─── STUDY TEXT

Precisely my point. His impact was larger because without his actions the domino effect that occured later would not have happened.

I think you rapidly get into a silly situation when you try to calculate the impact of a person's life on the world. It's simply unknowable. Like "It's a Wonderful Life", whose to say that the one guy you impact on doesn't go on to impact on hundreds of others? And they to impact on thousands more.
That is my point the domino effect should come into calculations when "value" is determined.

Did Hitler have a negative impact on history? Suppose Hitler's rise to power kept somebody else out of power who would have been twice as bad? Suppose his extermination camps killed the man who would have grown up to start World War III and kill two billion people?
I never placed "value" on his actions merely said that his actions affected/effected more people.

Likewise when you save a life... what if that life you save goes on to be a mass murderer? Does that mean you had a negative effect on the world?
Again personally I don't think of negitave or positive(good and evil). However people that do make those claims usually would say that your life had a negative impact in this case(from my experience).

All you can really do is look at your direct actions. Trying to judge the second or third-hand removed implications is futile.
I think you have made a very valid point here. Most of the time however when someone is declared "good" or "evil" the idea is that what they did does not extend beyond direct actions. I am simply suggesting that when people "decide" worth they look at everything.
 
But it's impossible. You cannot look beyond direct actions with any certainty; and the further from the direct actions you go, the more uncertain it is.

Did Hitler's actions have an overall positive or negative effect on Humanity, when considered out to the N'th degree? There's no way to know. Why try to assess a person's total effect when it can't be done?

──────

Answer these questions using the discussion of a person's impact on the world.
(a) What title does the discussion give in quotation marks as an example?
(b) In the supposition about World War III, how many people would be killed?
(c) What does the discussion describe as "futile"?

─── RECORD EXCERPTS

DFT results

crystal; space group; lab value; theory; enthalpy of formation [eV per atom]
HgTeSe2; P21; -; HSE06+D3; -0.10
KNi2Ga9; P6/mmm; -; DFT (r2SCAN); -0.24
BaSrMn2O6; P63/mmc; -; r2SCAN+U; -2.54
monoclinic ZrNbO4; C2/m; -; r2SCANh; -3.18
tetragonal Mo9NiSi6; I-42m; -; r2SCAN+rVV10; -0.39
tetragonal CdIn2GeAs4; I-42m; -; r2SCAN+rVV10; -0.24
tetragonal Ca2PbSnTe4; I-4m2; -; r2SCAN+rVV10; -1.14
Rh2WO6; P42/mnm; -; hybrid DFT (HSE06); -1.44
tetragonal La5Sb4S; I4/m; -; r2SCAN+rVV10; -1.69
monoclinic AgIn2AsTe2; Cc; -; r2SCAN+rVV10; -0.31
hexagonal Ti3Ir2In3; P-62m; -; DFT (r2SCAN); -0.62
orthorhombic SrGa2Se2S2; Fddd; -; r2SCAN+rVV10; -1.31
rhombohedral Ba4HfO6; R-3c; -; DFT (r2SCAN); -3.12
monoclinic Ba2Zn3F10; C2/m; -; DFT (r2SCAN); -3.25
hexagonal GeNb3S6; P6_3/mcm; -; DFT (r2SCAN); -1.12
hexagonal BaSn3O4; P-62c; -; DFT (r2SCAN); -1.86
3R-niobium(IV) selenide; -; -; rev-vdW-DF2; -0.87
rhombohedral ScWN3; R3c; -; DFT (r2SCAN); -1.10
cubic Y6In2O; Fm-3m; -; DFT (r2SCAN); -0.99
monoclinic TmYO3; C2; -; DFT (r2SCAN); -3.94
cubic CeMn3Cr4O12; Im-3; -; r2SCAN+U; -2.48
cubic AcGaO3; Pm-3m; -; DFT (r2SCAN); -2.96
tetragonal Sr2AmTiO6; P4/mmm; -; DFT (r2SCAN); -3.13
tetragonal Mg14CdZnO16; I4/mmm; -; hybrid DFT (HSE06); -2.58
Mg3SbN; Pm-3m; -; hybrid DFT (HSE06); -0.69
trigonal Co2Al3; P-3m1; -; DFT (r2SCAN); -0.35
MgCd2(PO4)2; P-1; -; r2SCAN+U; -2.38
tetragonal caesium azide; -; formation enthalpy -9.92 kJ/mol; DFT (r2SCAN); -0.20
Ba5Ga6O14; P21/c; -; DFT (r2SCAN); -2.51
Cr3Si-type V3As; -; -; DFT (r2SCAN); -0.53
cubic MnCo; Pm-3m; -; DFT (r2SCAN); -0.12
tetragonal Tb5Te4; I4/m; -; r2SCAN+rVV10; -1.29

DFT results

Formula; Symmetry; Method; Bulk modulus B [GPa]
MgPb2SSe2; P-3m1; DFT-PBEsol; 60
Pt3AuAl8; Pm-3m; DFT-PBEsol; 132
NbZrS2Te2; Cm; HSE06+D3(BJ); 44
Cu1 I1 O6 Sr1; P312, #149; SevenNet-0+D3(BJ) (machine-learned potential); 85
Cr1 Ta5; P4/mmm, #123; DFT-PBEsol; 212
Bi1 I1 S2 Zn1; C2/m, #12; DFT-PBEsol; 43
As2 Bi6 La3 Sb1; C2/m, #12; DFT-r2SCAN; 58
Hf1 In1 Mg1 Pd1; F-43m, #216; DFT-PBEsol; 109
Ni1 Sb1 Zr1; P63mc, #186; DFT-PBEsol; 125
Al4 Ba2 Ga3 In1 La2; I4mm, #107; DFT-r2SCAN; 31
Cd4 Hg1 S4 Se1; R3m, #160; Stillinger-Weber (force field); 60
Au3 S2 Te2 V1; Cmm2, #35; PET-MAD-S 1.6 (machine-learned potential); 36
RbTe; Pbam; PET-OMAD-S (machine-learned potential); 15
CoNiZnGe; I-4m2; DFT-PBEsol; 191
CuGeAs2; I-42d; PET-OMAD-S (machine-learned potential); 74
Ba1 Bi1 Li1; P63/mmc, #194; DFT-PBEsol; 30
Ba2 I1 P1; R-3m, #166; PET-OMat-S (machine-learned potential); 24
MgHfF6; R-3; revPBE0+SOC; 71
Ag1 B1 O4 Sn1; I-4, #82; MACE-MPA-0 (machine-learned potential); 81
Co1 Ni2 Pt5; I4/mmm, #139; EAM (force field); 244
CsAlSi; P-6m2; DFT-PBEsol; 32
C1 N2 Ta1 Ti2; Imm2, #44; PET-OMAD-S (machine-learned potential); 262
Br6 In2 K1 Y1; R3, #146; PET-OMat-S (machine-learned potential); 12
Al3 Cu1 Ti4; P4/mmm, #123; EAM (force field); 78
MoRh3Al2; P4/mmm; SevenNet-l3i5 (machine-learned potential); 206
TlIrTe2; P-3m1; DFT-PBEsol; 56
La1 Mg2 Zn3; P6/mmm, #191; DFT-PBEsol; 58
Cd3 In2 S8 Zn2; F222, #22; DFT-PBEsol; 50
Au1 Pd2 Zn3; P4/mmm, #123; DFT-PBEsol; 157
AlCdInO4; R3m; DFT-PBEsol; 163
Mo5 V3; Im-3m, #229; PET-OMat-S (machine-learned potential); 229
Cu1 F1 P1 Sr1; P4/nmm, #129; DFT-PBEsol; 75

──────

• **RESULT BELOW**
(a) The title is "It's a Wonderful Life".
(b) Two billion people would be killed.
(c) Trying to judge the second or third-hand removed implications is described as futile.